_WHAT YOU HAVE TO DO_:
Count the lines below with the string "derived" in them. Only the number should be given.

··· GIVEN DATA ···

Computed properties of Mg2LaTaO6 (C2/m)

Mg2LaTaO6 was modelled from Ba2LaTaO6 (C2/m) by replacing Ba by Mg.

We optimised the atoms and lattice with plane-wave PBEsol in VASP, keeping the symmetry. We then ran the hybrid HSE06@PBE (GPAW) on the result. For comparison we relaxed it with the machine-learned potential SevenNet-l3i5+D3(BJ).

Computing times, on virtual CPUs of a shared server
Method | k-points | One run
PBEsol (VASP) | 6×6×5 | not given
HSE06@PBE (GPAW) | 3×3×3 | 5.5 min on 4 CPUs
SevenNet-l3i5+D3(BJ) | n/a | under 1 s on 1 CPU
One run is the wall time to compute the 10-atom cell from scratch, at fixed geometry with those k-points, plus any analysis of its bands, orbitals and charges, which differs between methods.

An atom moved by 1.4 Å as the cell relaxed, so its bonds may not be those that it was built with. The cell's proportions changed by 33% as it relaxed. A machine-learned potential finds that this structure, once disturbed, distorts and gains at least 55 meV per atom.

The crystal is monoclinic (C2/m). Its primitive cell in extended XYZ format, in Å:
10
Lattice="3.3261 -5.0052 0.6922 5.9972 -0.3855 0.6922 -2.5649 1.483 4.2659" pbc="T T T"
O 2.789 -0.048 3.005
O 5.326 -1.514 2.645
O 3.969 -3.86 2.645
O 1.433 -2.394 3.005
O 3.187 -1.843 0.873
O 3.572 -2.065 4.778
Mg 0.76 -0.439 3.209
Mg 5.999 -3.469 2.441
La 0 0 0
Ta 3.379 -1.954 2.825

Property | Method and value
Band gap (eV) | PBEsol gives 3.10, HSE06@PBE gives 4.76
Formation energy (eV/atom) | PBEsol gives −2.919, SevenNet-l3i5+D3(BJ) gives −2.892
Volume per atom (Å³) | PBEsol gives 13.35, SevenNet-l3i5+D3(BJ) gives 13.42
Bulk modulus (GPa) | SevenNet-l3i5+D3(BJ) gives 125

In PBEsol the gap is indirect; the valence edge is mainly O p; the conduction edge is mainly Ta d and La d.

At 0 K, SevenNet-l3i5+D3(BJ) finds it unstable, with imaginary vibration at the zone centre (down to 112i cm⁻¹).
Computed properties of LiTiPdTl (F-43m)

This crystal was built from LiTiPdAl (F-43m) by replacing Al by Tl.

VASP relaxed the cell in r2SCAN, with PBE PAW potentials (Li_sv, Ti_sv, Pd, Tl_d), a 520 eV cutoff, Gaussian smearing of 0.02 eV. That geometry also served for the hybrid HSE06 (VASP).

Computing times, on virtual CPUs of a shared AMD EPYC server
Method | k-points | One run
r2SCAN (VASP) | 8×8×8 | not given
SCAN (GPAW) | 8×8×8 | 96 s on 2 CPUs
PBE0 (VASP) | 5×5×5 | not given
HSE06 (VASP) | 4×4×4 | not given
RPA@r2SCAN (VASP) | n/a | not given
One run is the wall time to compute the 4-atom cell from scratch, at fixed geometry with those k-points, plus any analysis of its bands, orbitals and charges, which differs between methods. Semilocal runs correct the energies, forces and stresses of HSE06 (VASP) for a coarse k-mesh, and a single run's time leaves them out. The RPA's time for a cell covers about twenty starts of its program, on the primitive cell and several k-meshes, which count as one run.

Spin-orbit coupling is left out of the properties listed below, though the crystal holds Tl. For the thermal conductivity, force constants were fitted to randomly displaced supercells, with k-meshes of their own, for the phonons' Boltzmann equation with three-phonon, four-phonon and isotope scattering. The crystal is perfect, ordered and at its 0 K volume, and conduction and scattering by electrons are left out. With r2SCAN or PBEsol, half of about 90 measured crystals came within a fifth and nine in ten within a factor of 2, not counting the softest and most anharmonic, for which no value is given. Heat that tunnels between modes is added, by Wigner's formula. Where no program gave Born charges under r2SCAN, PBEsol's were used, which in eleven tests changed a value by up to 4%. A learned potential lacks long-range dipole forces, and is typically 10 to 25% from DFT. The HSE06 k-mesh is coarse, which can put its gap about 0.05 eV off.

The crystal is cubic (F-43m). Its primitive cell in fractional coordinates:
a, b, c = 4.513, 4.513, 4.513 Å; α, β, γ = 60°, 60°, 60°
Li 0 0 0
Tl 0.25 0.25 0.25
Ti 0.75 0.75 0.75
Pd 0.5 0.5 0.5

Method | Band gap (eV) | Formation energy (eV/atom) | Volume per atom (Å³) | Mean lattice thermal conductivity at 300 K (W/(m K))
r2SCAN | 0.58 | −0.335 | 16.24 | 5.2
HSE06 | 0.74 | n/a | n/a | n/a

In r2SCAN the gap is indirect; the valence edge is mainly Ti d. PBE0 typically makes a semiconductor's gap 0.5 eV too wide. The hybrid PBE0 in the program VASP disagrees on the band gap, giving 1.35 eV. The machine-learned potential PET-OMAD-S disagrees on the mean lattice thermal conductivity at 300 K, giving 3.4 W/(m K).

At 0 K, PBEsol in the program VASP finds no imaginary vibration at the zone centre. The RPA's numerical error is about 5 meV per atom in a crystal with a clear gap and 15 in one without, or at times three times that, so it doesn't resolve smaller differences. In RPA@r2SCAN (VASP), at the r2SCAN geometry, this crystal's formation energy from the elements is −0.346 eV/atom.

···
··· GIVEN DATA ···

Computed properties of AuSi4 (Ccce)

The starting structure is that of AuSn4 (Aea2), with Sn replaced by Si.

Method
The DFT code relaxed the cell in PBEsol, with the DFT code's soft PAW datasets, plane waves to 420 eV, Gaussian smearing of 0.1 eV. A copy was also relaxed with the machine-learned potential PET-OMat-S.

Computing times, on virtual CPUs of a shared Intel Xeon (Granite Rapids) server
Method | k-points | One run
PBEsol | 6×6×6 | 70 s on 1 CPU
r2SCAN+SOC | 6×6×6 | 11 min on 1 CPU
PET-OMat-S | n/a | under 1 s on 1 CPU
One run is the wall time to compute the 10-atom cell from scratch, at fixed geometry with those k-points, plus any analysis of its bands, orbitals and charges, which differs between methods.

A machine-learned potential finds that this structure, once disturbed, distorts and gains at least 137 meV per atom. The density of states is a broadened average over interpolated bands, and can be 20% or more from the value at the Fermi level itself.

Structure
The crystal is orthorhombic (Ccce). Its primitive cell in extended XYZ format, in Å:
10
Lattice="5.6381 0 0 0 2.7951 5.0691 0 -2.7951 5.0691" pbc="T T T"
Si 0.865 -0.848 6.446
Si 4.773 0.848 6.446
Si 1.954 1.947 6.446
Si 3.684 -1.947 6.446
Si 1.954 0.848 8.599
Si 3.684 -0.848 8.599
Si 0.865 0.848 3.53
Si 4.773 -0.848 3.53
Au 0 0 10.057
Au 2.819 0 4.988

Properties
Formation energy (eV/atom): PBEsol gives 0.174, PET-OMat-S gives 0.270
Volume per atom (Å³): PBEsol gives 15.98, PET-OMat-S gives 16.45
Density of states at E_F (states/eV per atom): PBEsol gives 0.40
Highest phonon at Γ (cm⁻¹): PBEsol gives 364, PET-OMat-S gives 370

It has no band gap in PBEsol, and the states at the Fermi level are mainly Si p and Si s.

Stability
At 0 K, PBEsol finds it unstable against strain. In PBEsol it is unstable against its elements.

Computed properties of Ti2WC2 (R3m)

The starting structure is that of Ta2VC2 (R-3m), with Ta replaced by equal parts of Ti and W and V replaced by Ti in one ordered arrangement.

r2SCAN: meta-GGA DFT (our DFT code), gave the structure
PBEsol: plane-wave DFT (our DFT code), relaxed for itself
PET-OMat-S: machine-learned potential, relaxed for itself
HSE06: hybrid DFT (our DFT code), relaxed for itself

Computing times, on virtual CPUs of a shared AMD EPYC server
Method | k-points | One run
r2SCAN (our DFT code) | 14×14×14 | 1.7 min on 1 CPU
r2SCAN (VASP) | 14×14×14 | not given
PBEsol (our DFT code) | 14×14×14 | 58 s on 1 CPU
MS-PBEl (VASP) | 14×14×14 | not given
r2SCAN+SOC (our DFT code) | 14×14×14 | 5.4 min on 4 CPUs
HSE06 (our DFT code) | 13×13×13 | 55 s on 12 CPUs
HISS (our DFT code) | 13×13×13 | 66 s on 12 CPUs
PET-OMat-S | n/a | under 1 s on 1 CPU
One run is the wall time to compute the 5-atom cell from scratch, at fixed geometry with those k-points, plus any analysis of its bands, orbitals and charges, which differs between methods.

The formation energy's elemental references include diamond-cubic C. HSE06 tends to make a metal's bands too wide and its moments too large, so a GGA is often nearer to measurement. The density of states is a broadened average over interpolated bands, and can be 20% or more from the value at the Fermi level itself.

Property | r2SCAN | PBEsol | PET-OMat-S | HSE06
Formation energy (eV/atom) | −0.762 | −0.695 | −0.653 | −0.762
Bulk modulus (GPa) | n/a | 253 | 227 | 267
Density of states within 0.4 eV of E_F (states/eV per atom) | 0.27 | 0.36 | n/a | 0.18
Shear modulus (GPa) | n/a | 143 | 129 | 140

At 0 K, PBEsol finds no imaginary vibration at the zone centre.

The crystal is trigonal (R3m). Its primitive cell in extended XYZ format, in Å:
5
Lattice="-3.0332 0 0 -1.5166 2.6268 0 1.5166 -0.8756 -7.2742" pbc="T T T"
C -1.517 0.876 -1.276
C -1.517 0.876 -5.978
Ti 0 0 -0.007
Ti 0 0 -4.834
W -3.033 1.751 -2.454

···
··· GIVEN DATA ···

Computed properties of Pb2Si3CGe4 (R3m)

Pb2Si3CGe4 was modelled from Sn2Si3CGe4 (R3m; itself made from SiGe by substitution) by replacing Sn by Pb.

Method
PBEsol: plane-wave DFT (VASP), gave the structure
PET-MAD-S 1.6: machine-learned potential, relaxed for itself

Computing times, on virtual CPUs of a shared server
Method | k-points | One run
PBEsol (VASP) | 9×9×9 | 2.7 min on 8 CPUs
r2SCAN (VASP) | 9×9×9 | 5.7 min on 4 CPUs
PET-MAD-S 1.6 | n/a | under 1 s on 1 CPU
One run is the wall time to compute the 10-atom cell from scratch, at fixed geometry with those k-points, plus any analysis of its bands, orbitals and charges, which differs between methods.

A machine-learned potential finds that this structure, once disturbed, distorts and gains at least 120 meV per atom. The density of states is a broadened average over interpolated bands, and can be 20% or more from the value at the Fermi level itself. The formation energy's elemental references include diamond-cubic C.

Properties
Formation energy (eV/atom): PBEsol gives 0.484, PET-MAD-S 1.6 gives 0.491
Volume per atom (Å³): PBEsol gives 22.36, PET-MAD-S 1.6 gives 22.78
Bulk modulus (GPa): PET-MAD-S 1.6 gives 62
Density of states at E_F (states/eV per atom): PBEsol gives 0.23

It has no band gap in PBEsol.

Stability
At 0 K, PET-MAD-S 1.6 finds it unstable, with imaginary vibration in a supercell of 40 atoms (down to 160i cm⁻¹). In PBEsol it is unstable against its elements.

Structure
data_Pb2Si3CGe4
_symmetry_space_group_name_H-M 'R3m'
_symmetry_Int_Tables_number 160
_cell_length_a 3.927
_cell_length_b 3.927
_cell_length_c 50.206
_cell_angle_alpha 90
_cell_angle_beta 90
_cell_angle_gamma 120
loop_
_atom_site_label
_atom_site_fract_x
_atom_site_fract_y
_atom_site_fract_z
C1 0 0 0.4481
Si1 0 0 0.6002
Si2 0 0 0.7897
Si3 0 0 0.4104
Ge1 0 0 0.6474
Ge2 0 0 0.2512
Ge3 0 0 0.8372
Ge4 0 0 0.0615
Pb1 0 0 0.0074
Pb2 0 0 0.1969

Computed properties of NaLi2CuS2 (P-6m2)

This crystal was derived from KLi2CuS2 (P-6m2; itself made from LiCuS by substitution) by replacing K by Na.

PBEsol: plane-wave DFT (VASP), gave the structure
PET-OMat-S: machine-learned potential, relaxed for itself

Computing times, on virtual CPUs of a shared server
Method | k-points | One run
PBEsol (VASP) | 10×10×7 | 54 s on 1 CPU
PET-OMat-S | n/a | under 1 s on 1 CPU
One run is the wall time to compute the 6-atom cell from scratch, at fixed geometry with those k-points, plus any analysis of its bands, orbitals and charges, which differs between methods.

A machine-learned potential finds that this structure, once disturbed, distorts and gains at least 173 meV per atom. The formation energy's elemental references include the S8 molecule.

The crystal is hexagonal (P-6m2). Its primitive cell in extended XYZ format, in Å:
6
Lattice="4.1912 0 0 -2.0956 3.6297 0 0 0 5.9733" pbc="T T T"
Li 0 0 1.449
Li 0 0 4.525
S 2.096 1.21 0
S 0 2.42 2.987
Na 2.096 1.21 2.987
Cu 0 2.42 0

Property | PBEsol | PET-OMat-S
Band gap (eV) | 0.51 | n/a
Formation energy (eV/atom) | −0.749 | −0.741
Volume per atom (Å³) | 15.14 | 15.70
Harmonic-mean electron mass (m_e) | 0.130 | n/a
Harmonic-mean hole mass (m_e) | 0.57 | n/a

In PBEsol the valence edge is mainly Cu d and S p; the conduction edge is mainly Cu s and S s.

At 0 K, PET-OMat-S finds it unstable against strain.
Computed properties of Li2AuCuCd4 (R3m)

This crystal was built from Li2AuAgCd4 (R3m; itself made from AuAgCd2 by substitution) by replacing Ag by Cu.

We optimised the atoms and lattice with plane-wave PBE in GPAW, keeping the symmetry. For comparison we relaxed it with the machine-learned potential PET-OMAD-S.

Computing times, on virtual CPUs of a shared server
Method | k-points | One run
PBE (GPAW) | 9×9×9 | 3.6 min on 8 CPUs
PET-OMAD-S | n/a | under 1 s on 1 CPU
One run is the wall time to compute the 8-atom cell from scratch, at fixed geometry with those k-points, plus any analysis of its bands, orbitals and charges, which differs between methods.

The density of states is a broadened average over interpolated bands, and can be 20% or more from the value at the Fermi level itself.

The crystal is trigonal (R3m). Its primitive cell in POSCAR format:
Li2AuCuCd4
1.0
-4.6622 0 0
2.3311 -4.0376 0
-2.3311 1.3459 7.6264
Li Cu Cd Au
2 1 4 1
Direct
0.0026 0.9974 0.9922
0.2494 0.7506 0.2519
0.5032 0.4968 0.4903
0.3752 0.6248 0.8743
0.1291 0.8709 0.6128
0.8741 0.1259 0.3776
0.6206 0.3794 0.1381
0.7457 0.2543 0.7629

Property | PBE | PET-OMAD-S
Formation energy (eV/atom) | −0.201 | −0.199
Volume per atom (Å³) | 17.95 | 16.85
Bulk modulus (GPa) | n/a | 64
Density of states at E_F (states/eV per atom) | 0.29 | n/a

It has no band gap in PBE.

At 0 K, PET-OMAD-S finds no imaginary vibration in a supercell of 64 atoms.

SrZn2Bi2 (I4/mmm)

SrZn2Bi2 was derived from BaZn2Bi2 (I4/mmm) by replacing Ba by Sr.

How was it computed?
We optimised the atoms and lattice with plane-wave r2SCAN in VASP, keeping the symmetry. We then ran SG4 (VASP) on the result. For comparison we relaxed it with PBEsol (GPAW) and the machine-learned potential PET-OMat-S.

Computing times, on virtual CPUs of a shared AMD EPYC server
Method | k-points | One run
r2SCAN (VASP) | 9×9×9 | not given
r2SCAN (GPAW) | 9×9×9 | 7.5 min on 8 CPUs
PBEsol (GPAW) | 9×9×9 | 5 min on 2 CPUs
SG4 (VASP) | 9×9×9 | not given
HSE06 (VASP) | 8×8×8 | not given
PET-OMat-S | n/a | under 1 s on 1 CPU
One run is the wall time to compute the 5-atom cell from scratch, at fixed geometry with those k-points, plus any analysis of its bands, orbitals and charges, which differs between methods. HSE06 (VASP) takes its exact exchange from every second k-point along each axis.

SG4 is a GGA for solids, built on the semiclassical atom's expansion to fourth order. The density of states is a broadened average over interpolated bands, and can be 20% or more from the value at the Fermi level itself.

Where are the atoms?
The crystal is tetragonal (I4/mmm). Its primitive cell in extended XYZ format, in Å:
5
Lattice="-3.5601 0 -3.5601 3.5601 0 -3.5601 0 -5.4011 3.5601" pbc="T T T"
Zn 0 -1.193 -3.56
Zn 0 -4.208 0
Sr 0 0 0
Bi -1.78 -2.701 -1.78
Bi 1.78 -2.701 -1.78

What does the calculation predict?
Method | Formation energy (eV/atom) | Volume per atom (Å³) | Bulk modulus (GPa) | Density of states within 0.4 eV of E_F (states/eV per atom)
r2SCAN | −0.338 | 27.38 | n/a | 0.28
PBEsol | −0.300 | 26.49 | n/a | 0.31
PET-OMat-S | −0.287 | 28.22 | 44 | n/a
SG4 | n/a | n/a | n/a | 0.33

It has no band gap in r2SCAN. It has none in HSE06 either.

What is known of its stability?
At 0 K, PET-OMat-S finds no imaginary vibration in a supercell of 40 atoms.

···

_OUTPUT FOR THIS EXERCISE_:
2